Another alternative would be to apply for a permanent residence. For that, you will have to invest in Brazil. The investor visa is issued to those who plan to establish a business in the country and it is valid for five years. The investment can be done in a corporation already settled or can be used for a new one. The foreign must invest a minimum amount of BRL 150.000,00 in foreign currency. It is possible to get a concession of a permanent visa with an investment lower than the one previously mentioned, but in this case, the concept of social development will be considered, according to the following criteria:

  • Amount of jobs to be created in Brazil
  • Increase of productivity
  • Assimilation of technology
  • Fundraising for a specific sector

It is important to say that the National Immigration Council gives preference to investments from South American entrepreneurs.

I am a Mercosur citizen, does that make any difference?

Yes, things are much easier. Mercosul citizens do not need a work permit in Brazil. People from Argentina, Venezuela, Uruguay and Paraguay don’t need any visa to enter the country and are allowed to stay here for 180 days only carrying their IDs or passport. Within the 180 days, they can apply for a temporary visa of two years, without any justification. Obtained the temporary residence, the person will be entitled to work under equal conditions of Brazilians. After two years, they can apply for a permanent visa.

General tips

  • Get your CPF (Cadastro de Pessoa Física) card ASAP. It will be required for pretty much any financial transaction in Brazil, from buying a local SIM card to opening a bank account.
  • Inform your bank before you travel and make sure you will be able to withdraw money in Brazil.
  • Brazil has several NGO’s and volunteer opportunities. It could be a good start: you will be able to ask for a visa and give back to the Brazilian community.
  • Brazil has a high demand for English teachers, so it could be an easy way to start.
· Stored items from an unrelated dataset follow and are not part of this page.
Ti4Ir7Ge6 (space group Im-3m), neutral Ge-on-Ir antisite (6-fold site), 34-atom cell
functional: MS-B86bl
density of electronic states g(E) within roughly 0.4 eV on either side of the Fermi level: 0.640 states/eV per atom

orthorhombic In4AlP4As (space group Imm2), Cd replacing In (site 3 of 4), substituted fraction x = 1/12
functional: DFT-PBEsol
energy of substitution: 1.00 eV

First-principles data

DFT-PBE run on SnGe2SiO8 [C2/m] (remark: doubtful: it includes the strain energy of another functional's geometry) finished: heat of formation = -1.79 eV/atom
PET-OMat-S (machine-learned potential) run on CSi5 [Imm2] finished: heat of formation = 0.12 eV/atom
DFT-PBE run on Mo3Se4Te2 [P-3m1] (remark: doubtful: it includes the strain energy of another functional's geometry) finished: heat of formation = -0.32 eV/atom
DFT-PBE run on ZrGeO4 [Pmn21] finished: heat of formation = -2.45 eV/atom
PET-OMat-S (machine-learned potential) run on MgAuN [F-43m] finished: heat of formation = 0.33 eV/atom
DFT-PBEsol run on InGa2Al2Sb5 [R3m] finished: heat of formation = -0.09 eV/atom
PBE+D3(BJ) run on Ta2Mo2O11 [R-3m] finished: heat of formation = -2.38 eV/atom
SevenNet-0 (machine-learned potential) run on NaSn2 [I4/mmm] finished: heat of formation = -0.15 eV/atom [experimental value: NaSn2 (C2/m): formation enthalpy -62.75 kJ/mol (298 K, acid solution calorimetry)]
DFT (r2SCAN) run on Eu4HgSnS6 [P-3m1] (remark: doubtful: it includes the strain energy of another functional's geometry) finished: heat of formation = -1.71 eV/atom
DFT (LDA) run on ScSn2BiO6 [P4/mmm] finished: heat of formation = -1.78 eV/atom
MACE-MPA-0 (machine-learned potential) run on BST50 [P4/mmm] finished: heat of formation = -3.26 eV/atom
rev-vdW-DF2 run on MgIn2H8 [P-3m1] finished: heat of formation = 0.14 eV/atom
DFT-PBEsol run on 3C-silicon carbide [F-43m] finished: heat of formation = -0.27 eV/atom [experimental value: formation enthalpy -62.7 kJ/mol (3C, 298 K)]
MACE-MPA-0+D3(BJ) (machine-learned potential) run on AlSi2NbO8 [I-4m2] finished: heat of formation = -2.83 eV/atom
DFT-PBE run on LiZn3SbO6 [R-3c] (remark: doubtful: it includes the strain energy of another functional's geometry) finished: heat of formation = -1.27 eV/atom
PBE+D3 run on AuAlI4 [R-3m] finished: heat of formation = -0.40 eV/atom
DFT-PBEsol run on Ge2AlTaO6 [P4/mmm] finished: heat of formation = -2.06 eV/atom
DFT-PBEsol run on WRu [Fd-3m] finished: heat of formation = 0.14 eV/atom
DFT-PBE run on KNaLi2Se2 [P4mm] finished: heat of formation = -1.18 eV/atom
DFT-PBE run on ZrRuNiSi2 [I-4m2] finished: heat of formation = -0.79 eV/atom
LAK run on WSi [Cmmm] finished: heat of formation = 0.34 eV/atom
PET-OMat-S+D3(BJ) (machine-learned potential) run on Ca3SSe2 [P-6m2] finished: heat of formation = -2.10 eV/atom
DFT-PBEsol run on KTlSnF6 [P3m1] finished: heat of formation = -2.51 eV/atom
DFT-PBE run on Co2Ag3 [R-3m] finished: heat of formation = 0.38 eV/atom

DFT results

tetragonal Zr2Al [I4/mcm], neutral C_i, 24 atoms per supercell
functional: PBE
mean density of states in a window of roughly ±0.4 eV centred on E_F: 0.982 states/eV per atom

monoclinic GeSi4C4Sn [Cm], neutral V_C (site 1 of 4), 30 atoms per supercell
functional: PBE
mean density of states in a window of roughly ±0.4 eV centred on E_F: 0.185 states/eV per atom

DFT results

| formula | space group | case | functional | result | measured |
|---|---|---|---|---|---|
| AlGaNP | P3m1 | (11-20)-oriented surface, film 8.7 angstroms in thickness | PET-OMat-S (machine-learned potential) | γ_surf 0.37 J m-2 | - |
| ordered MgTe0.25Se0.75 | R3m | - | SCAN | calculated lowest direct bandgap 2.072 eV | - |
| wurtzite GaAs | P6_3mc | (10-10)-oriented surface, film 13.9 angstroms in thickness | PBE0@PBE | electron affinity (EA) 3.45 eV | GaAs (cubic, F-43m): electron affinity = 4.07 eV |
| TiO2 | Pnma | (010)-oriented surface, film 7.5 angstroms in thickness | PBEsol | electron affinity (EA) 4.42 eV | TiO2 (rutile, P42/mnm): electron affinity = 4 eV (single crystal, derived from Au barrier height, assuming effective mass 9 m0, Au Schottky barrier) |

Computed values

Formula & Space group & System & Functional & Remark & Volume per atom [Å3/atom] & expt. \\
\hline
ordered Mo0.5W0.5S2 & P-6m2, hexagonal & ε_biax = -0.5% in the (0001) plane & GFN1-xTB (tight binding) & doubtful: it relaxed to a cell whose proportions differ from the given one's by over 8% & 17 & - \\
ZrN & P63/mmc & started as wurtzite & PET-OMAD-S (machine-learned potential) & - & 14 & ZrN (Fm-3m): volume 11.99 Å³/atom (diffraction) \\
TaWO5 & Amm2 & +4.5% biaxial strain in the (100) plane & PET-OMAD-S (machine-learned potential) & - & 15 & - \\
elemental silicon clathrate VIII & - & 0.5 GPa & PET-OMAD-S (machine-learned potential) & - & 22 & Si (Fd-3m) at ambient pressure: volume 20.02 Å³/atom (diffraction) \\
CoAl (cobalt monoaluminide) & R-3m, rhombohedral & - & MEAM (force field) & - & 13 & - \\
PtAgCuAl & Pmmm & +1% uniaxial strain along [010] & MACE-MPA-0 (machine-learned potential) & - & 15 & - \\
hexagonal Ni2In & - & - & DFT (LDA) & - & 13 & volume 12.97 Å³/atom (diffraction) \\
ZrPtGe & F-43m, cubic & - & PET-MAD-S 1.6 (machine-learned potential) & - & 20 & ZrPtGe (Pnma): volume 16.91 Å³/atom (295 K, diffraction) \\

[1] Citizens from the following countries are visa exempt: Andorra, Argentina, Austria, Bahamas, Barbados, Belgium, Bolivia, Bulgaria, Chile, Colombia, Costa Rica, Croatia, Cyprus, Czech Republic, Denmark, Ecuador, El Salvador, Estonia, Finland, France, Germany, Greece, Guatemala, Guiana, Honduras, Hong Kong, Hungry, Ireland, Island, Israel, Italy, Latvia, Liechtenstein, Lithuania, Luxembourg, Macau, Malaysia, Malta, Monaco, Morocco, Namibia, Netherland, New Zealand, Norway, Panama, Paraguay, Peru, Philippines, Poland, Portugal, Romania, Russia, San Marino, Serbia, Slovakia, Slovenia, South Africa, South Korea, Spain, Suriname, Sweden, Switzerland, Thailand, Trinidad and Tobago, Tunisia, Turkey, Ukraine, United Kingdom, Uruguay, Vatican, Venezuela (up to 60 days).